> [YOUR ASSIGNMENT]: Using the course outline on Data Visualization & Pandas below, explain in one or two sentences what students will use pandas and Python for and what purpose the advanced data visualization techniques serve.

> [TEXT EXCERPT]:
************

Data Visualization & Pandas
Course At a Glance
Category
Data Science
Level
Intermediate
Age Group
14–17 years
Prerequisite
Introduction to Data Analysis
Duration
28 Hours
Modules
4 Modules
Program Outcomes
By the end of this course, students will be able to:
- 1
Use pandas and Python to efficiently load, manipulate, and clean structured datasets.
- 2
Apply advanced data visualisation techniques to explore trends and relationships in data.
- 3
Develop data-driven insights and present findings through clear and informative visualisations.
Introduction to Pandas & DataFrames
Students build a deep working knowledge of pandas — the professional standard for data manipulation in Python. Topics progress from Series and DataFrames to advanced selection, groupby, pivot tables, and cross-tabulation.

************

> [PROVIDED INFORMATION]:
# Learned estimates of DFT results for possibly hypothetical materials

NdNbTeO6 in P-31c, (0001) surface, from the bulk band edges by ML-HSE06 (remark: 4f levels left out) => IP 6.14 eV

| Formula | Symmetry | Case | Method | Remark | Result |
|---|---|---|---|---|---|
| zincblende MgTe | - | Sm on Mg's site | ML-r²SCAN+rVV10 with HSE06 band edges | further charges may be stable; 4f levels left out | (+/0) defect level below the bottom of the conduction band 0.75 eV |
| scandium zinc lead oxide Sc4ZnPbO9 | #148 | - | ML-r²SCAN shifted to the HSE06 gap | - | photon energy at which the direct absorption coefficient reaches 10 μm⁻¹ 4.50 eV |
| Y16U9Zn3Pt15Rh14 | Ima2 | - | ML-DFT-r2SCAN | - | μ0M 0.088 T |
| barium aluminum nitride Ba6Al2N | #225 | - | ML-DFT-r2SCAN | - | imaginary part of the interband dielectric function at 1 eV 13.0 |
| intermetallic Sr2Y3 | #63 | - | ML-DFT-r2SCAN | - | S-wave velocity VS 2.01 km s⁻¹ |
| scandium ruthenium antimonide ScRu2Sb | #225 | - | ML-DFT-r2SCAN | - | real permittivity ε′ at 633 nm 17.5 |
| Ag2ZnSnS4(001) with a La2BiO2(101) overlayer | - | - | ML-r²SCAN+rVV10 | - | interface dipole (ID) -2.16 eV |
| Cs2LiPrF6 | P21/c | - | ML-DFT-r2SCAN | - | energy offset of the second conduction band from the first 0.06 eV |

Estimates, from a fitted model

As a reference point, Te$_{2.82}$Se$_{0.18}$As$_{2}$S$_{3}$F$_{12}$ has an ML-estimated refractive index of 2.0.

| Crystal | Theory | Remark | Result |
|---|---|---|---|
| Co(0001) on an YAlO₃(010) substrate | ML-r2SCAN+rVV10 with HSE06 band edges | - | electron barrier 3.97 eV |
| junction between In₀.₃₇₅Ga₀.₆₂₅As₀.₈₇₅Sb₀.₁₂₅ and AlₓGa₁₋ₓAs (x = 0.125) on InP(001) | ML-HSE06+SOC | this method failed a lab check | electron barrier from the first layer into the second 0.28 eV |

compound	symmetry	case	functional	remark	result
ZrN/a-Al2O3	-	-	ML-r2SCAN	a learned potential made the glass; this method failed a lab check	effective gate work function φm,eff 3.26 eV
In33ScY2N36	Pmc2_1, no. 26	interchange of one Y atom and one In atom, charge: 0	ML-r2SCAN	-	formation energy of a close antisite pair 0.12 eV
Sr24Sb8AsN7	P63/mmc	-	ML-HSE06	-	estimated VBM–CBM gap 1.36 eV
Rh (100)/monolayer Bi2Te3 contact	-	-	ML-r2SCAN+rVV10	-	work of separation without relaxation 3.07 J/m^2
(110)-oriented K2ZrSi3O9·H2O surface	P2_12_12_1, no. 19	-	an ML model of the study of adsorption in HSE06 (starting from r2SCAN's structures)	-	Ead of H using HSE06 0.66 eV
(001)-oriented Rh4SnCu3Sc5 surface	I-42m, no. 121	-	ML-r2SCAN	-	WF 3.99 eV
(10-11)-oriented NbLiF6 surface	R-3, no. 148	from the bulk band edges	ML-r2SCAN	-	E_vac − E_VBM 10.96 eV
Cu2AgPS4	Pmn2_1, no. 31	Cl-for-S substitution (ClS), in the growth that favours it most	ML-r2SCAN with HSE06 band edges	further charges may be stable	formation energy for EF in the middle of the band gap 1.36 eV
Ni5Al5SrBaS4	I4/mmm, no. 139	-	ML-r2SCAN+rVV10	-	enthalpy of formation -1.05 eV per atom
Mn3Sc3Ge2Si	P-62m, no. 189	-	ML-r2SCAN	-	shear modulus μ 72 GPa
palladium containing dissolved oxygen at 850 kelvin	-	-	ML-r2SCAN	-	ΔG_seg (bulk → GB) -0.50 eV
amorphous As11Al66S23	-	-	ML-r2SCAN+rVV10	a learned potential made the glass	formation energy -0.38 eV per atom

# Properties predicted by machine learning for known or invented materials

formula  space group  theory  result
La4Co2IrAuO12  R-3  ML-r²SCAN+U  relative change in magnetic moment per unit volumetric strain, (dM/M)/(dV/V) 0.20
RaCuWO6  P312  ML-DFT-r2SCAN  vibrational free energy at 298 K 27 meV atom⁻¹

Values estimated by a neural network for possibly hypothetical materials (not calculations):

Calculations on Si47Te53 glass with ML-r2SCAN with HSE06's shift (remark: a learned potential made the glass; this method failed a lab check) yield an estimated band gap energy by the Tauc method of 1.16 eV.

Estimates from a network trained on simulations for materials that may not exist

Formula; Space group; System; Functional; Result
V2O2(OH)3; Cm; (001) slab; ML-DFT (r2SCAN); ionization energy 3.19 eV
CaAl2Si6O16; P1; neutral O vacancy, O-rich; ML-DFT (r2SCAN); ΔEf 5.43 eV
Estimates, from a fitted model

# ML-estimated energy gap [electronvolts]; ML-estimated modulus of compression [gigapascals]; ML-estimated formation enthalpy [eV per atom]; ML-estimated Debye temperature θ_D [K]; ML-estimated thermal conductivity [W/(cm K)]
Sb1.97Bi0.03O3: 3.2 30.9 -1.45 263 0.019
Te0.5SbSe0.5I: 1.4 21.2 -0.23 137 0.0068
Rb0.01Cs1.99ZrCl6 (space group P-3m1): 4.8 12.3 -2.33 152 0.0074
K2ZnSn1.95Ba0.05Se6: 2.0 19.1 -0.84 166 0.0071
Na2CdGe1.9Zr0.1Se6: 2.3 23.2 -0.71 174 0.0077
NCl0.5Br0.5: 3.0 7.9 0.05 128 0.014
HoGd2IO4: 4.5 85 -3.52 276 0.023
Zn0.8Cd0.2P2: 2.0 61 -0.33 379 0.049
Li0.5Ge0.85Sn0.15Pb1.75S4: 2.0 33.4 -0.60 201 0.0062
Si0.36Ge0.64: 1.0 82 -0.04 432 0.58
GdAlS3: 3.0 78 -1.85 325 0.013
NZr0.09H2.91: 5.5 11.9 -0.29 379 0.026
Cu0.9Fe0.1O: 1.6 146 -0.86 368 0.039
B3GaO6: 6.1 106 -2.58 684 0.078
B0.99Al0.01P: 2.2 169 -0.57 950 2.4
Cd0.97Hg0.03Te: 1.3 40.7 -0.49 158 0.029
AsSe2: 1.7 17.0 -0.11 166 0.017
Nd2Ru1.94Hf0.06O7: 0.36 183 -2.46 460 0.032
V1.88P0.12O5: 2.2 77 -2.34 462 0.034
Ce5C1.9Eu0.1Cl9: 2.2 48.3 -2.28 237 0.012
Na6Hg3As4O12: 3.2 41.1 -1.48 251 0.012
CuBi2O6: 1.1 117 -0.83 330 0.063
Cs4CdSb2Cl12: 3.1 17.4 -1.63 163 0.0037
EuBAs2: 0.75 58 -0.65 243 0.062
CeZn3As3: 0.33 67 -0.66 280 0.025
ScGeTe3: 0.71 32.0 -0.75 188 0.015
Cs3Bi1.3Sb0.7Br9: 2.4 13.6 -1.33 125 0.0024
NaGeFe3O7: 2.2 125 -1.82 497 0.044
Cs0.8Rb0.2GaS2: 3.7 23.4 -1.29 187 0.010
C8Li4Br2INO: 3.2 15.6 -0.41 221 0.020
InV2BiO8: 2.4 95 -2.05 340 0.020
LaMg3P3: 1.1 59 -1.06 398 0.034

************

> [RESPONSE TO THE EXERCISE]: Students will use pandas and Python to efficiently load, manipulate, and clean structured datasets. They will apply advanced data visualization techniques to explore trends and relationships in data.